Stuffed Acorn Squash
 
Prep time
Cook time
Total time
 
Recipe type: Side
Serves: 4
Ingredients
  • 3 small acorn squash
  • 6 Tbsp minced onion
  • 1 garlic clove, minced
  • ¼ cup dairy free margarine such as Earth Balance (or butter if you prefer)
  • 1 tsp salt
  • ¼ tsp freshly ground black pepper
  • ½ tsp ground nutmeg
  • 2 Tbsp soy or coconut cream (I mean the kinds in small cartons usually in the refrigerated case of the produce section. You can also use almond, rice or soy milk. (or light dairy cream if you prefer))
  • Paprika
Instructions
  1. Preheat oven to 400 degrees F.
  2. Cut squashes in half from top to bottom.
  3. Scoop out seeds.
  4. Oil a sheet pan or for really easy clean up, line it with parchment paper.
  5. Place the squashes cut side down and bake about 30 minutes until they can be pierced fairly easily with a fork. Let cool enough to handle them.
  6. Meanwhile, sauté the onion in the margarine until translucent but not browned.

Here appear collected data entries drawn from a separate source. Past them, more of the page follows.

{"compound": "Cs4Mg2SnGeSe8", "space_group": "Cc, monoclinic", "method": "ML-r2SCAN+rVV10", "estimated band gap [eV]": 2.00}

Estimates, from a fitted model

# ML-estimated band gap [eV]; ML-estimated coefficient of thermal conductivity [W/(m K)]
SbH$_{4}$NBr$_{6}$ is 2.57 0.66
CsRbBi8Se13 is 0.52 0.50
Cu$_{0.92}$V$_{0.08}$Br [F$\bar{4}$3m, #216] is 2.15 1.0
HgCr1.8Al0.2Se4 is 0.74 1.5
La$_{3.9}$Zr$_{0.1}$In$_{5}$S$_{13}$ is 1.60 1.0
Pb$_{3}$Mg$_{0.99}$Mn$_{0.01}$Nb$_{2}$O$_{9}$ is 3.32 1.4
BaGe$_{0.03}$Si$_{6.97}$N$_{10}$ [Pc, #7] is 4.43 11
Tb0.2La0.8OBr is 5.19 2.1
Li3P1.2V0.8H7O10 is 3.81 1.5
Na2Mo2Se2O11 is 3.47 1.7
Ca$_{0.75}$Sr$_{0.25}$MnO$_{3}$ is 1.46 2.6
SiAsPbI2Br is 1.80 0.41
AlV4Se8 is 0.18 2.0
NaSmAs$_{2}$S$_{6}$ is 2.04 0.8
HoFeS$_{3}$ is 0.79 1.7
Be$_{0.9}$Ni$_{0.1}$O is 5.31 18
Sn$_{0.92}$Co$_{0.08}$O$_{2}$ is 3.58 32
SmMg0.01Zn0.99AsO is 1.91 3.0
YHg$_{0.6}$Cl$_{0.4}$O$_{3}$ is 3.82 1.4
Ca$_{0.05}$Sr$_{0.95}$SnO$_{3}$ is 4.30 3.8
TcTe$_{1.98}$S$_{0.02}$ is 0.27 3.3
In$_{2}$SiAg$_{2}$S$_{2.82}$O$_{3.18}$ is 2.36 1.1
Ba$_{2}$GeAs$_{2}$ is 0.70 1.1
Na$_{0.3}$K$_{0.7}$BiSe$_{2}$ [R$\bar{3}$m, #166] is 0.87 0.65
LiSiGa6 is 0.94 11
Ga$_{2}$Si$_{3}$ is 0.89 9
AgNdS$_{6}$V$_{2}$ is 0.70 0.8
Tl0.2K0.8InSe2 is 2.12 0.61
NaCl$_{0.94}$Br$_{0.06}$ is 8.08 3.9
GeRb3S6 [P63/mcm] is 2.71 0.71
Pr$_{2}$Mo$_{2}$O$_{9}$ [P2$_{1}$/c, #14] is 3.27 2.2
Ca$_{3}$Si$_{0.64}$Ge$_{0.36}$O is 0.82 1.4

  7. Add the minced garlic and sauté just until the aroma comes and then take off the heat.
  8. Scoop the squash out of the shells into a large bowl, being careful not to damage the shells. Reserve 4 shells.
  9. Mash the squash with a potato masher or fork. You want to leave a little texture to it.
  10. Mix in the onion mixture, salt, pepper, nutmeg and cream.
  11. Spoon filling into the 4 shells and sprinkle with paprika.
  12. At this point you can keep the squash warm in a 200 degree F oven or let them cool and microwave them to reheat before broiling.
  13. Broil about 10 minutes until surface browns a bit and serve.